Organizations have servers less and less at local level  

  • Developments of consolidation, outsourcing and IaaS  
  • Still considerably more X86 services on premises than in the cloud  

 The number of organizations that runs its servers locally is declining rapidly. This is shown by a market analysis conducted by market intelligence specialist Smart Profilewherein nearly 5,500 decision-makers of Dutch organizations from the commercial and public sector were interviewed.   

As recently as eight years ago, nearly every organization (97.3%) had servers (mainframe, midrange and X86 servers) running on premises on their own location. The number of organizations with such on premise use has declined every year since 2010. In 2014, this figure stood at 74.1%. Today only 57.6% of organizations have servers locally. This represents a decline of 2.7% from 2017.   

 

Government institutions have registered the sharpest decline (11.1%) from a year earlier as regards on premise use. It is striking that relatively few government organizations (38.6%) and semi-public organizations (47.6%) have their servers running locally. By comparison, 74.6% of manufacturing companies have servers running on their premises.  

According to Erik van Gurp, business analyst at Smart Profile, the decline in the number of organizations with local servers is attributable to three developments: “First, there is a consolidation process in organizations. Whereas sites or business units used to have their servers on their own premises, you now see organizations centralize all servers at one location, in a data centre or shared service centre, for the sake of efficiency, management and security. Second, organizations are outsourcing their server population more frequently to a specialist. And third, there is a clear trend to move to the cloud. Servers are purchased more frequently as IaaS from the likes of Microsoft and Amazon.”  

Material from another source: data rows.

Simulation summary

| crystal | symmetry | case | theory | lattice strain Δd/d0 of the (0001) planes [%] |
|---|---|---|---|---|
| InSbSe3 | R3m | -0.75% biaxial strain in the (0001) plane | r2SCAN+D3(BJ) | 0.721 |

formula & symmetry & system & functional & remark & result & experiment \\
\hline
Co6Pd & C2/m, #12 & - & MEAM (force field) & without LO-TO splitting & highest zone-center phonon 359 cm-1 & - \\
ScInN2 & R-3m, #166 & aluminum at the scandium position (AlSc), 1 out of 7 & PBE & - & substitution energy 2.1 eV & - \\
copper disulphide (CuS2) & Pa-3, #205 & neutral sulfur vacancy (VS), 24-atom host supercell & PBE & - & density of states within about 0.4 eV of the Fermi level 0.537 states/eV per atom & - \\
8H-ZnS & P63mc & Sb substituting for S (site 4 of 4), 1 in 24 & PET-OMat-S (machine-learned potential) & - & substitution energy 3.1 eV & - \\
beta-trigermanium tetranitride(0001) surface & - & 4.7-Å-thick slab & PBE & - & surface energy 2.0 J/m2 & - \\
Ga2AlAsSb2 & Imm2 & (100) surface, 8.6 Å film & r2SCAN & - & surface energy 0.6 J/m2 & - \\
2H-carborundum & P6_3mc, #186 & phosphorus at the silicon position (PSi), doped at 1 in 18, biaxially strained by -0.75% in the (0001) plane & MACE-MPA-0+D3(BJ) (machine-learned potential) & - & substitution energy 1.1 eV & - \\
AlN & Fm-3m & (001) surface, 8.1 Å film & rSCAN & - & ionization potential 5.0 eV & AlN (P63mc): ionisation energy 9.5 eV (air-exposed epitaxial film, unchanged after sputter and anneal, synchrotron ARUPS) \\
β-manganese monoboride(001) surface & - & 4.1-Å-thick slab & PBE & doubtful & density of states within about 0.2 eV of the Fermi level 0.406 states/eV per atom; spin polarisation near the Fermi level 40.36 %; largest spin moment on one atom 3.010 μB & - \\
L10 PdAu & - & - & PBE & - & elastic Debye temperature 218.1 K & - \\
4H-stannic sulfide & - & 2D sheet, 1 ML & HSE06@PBE & - & calculated smallest direct gap 2.661 eV & bulk SnS2 (P-3m1): smallest direct gap 2.88 eV (optical measurement) \\
hcp elemental gadolinium(0001) surface & P6_3/mmc, #194 & 8.7-Å-thick slab & PBE & - & mean distance to the nearest neighbour 3.525 Å; distance between the film's outermost nuclei 5.658 Å; shortest distance between two atoms 3.525 Å & - \\
FeSi-type ruthenium monosilicide & - & neutral ruthenium vacancy (VRu), 32-atom supercell, Si-rich conditions & revTPSS & doubtful: it includes the strain energy of another functional's geometry & formation energy 0.5 eV & - \\
face-centered cubic titanium(110) surface & - & 14.3-Å-thick slab & WC & - & surface energy 2.2 J/m2 & Ti (phase not stated): mean surface energy 1.7 J/m² (high temperature, printed temperature unit doubtful) \\
TaNb3Se8 & P2/m, #10 & neutral selenium vacancy (VSe) (site 4 of 4), 24-atom host supercell & WC & - & density of states within about 0.4 eV of the Fermi level 0.618 states/eV per atom & - \\
Fe & Fm-3m & (110) surface, 10.8 Å film & LDA & doubtful: it includes the strain energy of another functional's geometry & surface energy 3.9 J/m2 & Fe (bcc, Im-3m): mean surface energy 2.1 J/m² \\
At the PBE level, SnHfO4 [Cmmm, no. 65] (+2% axial strain in the [100] direction) shows an energy relative to the unstrained cell of 4.600 meV/atom and a uniaxial stress, positive in tension of 6.019 GPa. At the PBE level, GeSi2O6 [C2, no. 5] shows a volume of 13.2 Å³ per atom. According to PBEsol, BiLi3S3 [R3c, no. 161] (same cell size and shape as Li3BiSe3) has a calculated smallest direct gap of 2.604 eV. According to r²SCAN, ordered Hf0.5Zr0.25Ti0.25Si [Pm, no. 6] ((001)-plane biaxial strain: +3%) has a volume of 17.2 Å³ per atom. At the PBEsol level, Cu2Pb [I4/mmm, no. 139] (same cell size and shape as MgCu2) shows a density of states within about 0.2 eV of the Fermi level of 0.380 states/eV per atom and a mean Fermi velocity of 9.288 10⁵ m/s. According to PET-OMAD-S (machine-learned potential), ordered Si0.5Ge0.25Sn0.25 [P3m1, no. 156] (uniaxially strained by +2.25% along [11-20], zero transverse strain) has an energy relative to the unstrained cell of 4.102 meV/atom and a uniaxial stress, positive in tension of 2.415 GPa. At the PBEsol level, ZnPb3S4 [R-3m, no. 166] (same cell size and shape as Pb3ZnSe4) shows a mean distance to the nearest neighbour of 2.913 Å and a mean distance from the S site to its 6 nearest neighbours of 2.955 Å. At the r²SCAN level, NbTi3O8 [P2/m] shows a lattice constant a of 4.665 Å, a lattice constant b of 2.975 Å, a lattice constant c of 9.336 Å, a density of 4.671 g/cm³, a mean distance to the nearest neighbour of 1.972 Å and a β of the conventional cell of 90.52 °. According to PBEsol, Nb2TaC3 [R32, no. 155] (+3% axial strain in the [0001] direction) has a density of states within about 0.2 eV of the Fermi level of 0.812 states/eV per atom, an energy relative to the unstrained cell of 21.10 meV/atom and a uniaxial stress, positive in tension of 19.72 GPa. At the r²SCAN level, Ta5Ge3 [I4/mcm, no. 140] shows a density of states within about 0.4 eV of the Fermi level of 0.349 states/eV per atom. At the optB88-vdW level, ordered MnTe0.5Se0.5 [P3m1, no. 156] (ferromagnetic (11-20) planes stacked antiferromagnetically) shows a largest spin moment on one atom of 4.441 μB and an energy relative to the ferromagnetic start of -213.7 meV per Mn atom. According to PBE, GeSi3 [R3m] has a lowest optical phonon at the zone centre (negative if imaginary) of 94.39 cm⁻¹.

The move to the cloud comes clearly to the fore in the results also. The degree of penetration of 3rd party hosted (including private cloud) and cloud servers has risen from 10.3% in January 2017 to 19.1% in the same month this year, over all sectors and organizations. Most organizations in IT, telecom and utilities have their servers running in the cloud.  

X86 Servers

When we zoom in on X86 servers, i.e. PC servers, we see that in spite of the move to the cloud (cf. graph X86 Servers: On premise use) there are still a lot more servers running locally than in the cloud (57% versus 19%).

The installed base shows minimal development.  The same parties have dominated the scene for years, the top three being HPE (62.8%) followed at a distance by Dell EMC (23.5%) and Lenovo/IBM (5.8%)The latter’s degree of penetration is constantly decreasing, with a drop of 2.4% from 2016. Cisco seems to be benefiting most from this trend, with a 2.6% increase to 4.9%.  As there are fewer and fewer locations with physical servers, the parties have a decreasing pie to share. 

High end servers

Mainframe and midrange servers are still used in only 8.9% of the locations. This comprises local installations as well as remote and hosted use.  IBM clearly sets the tone here, as 80% of the high-end servers consist of an IBM system.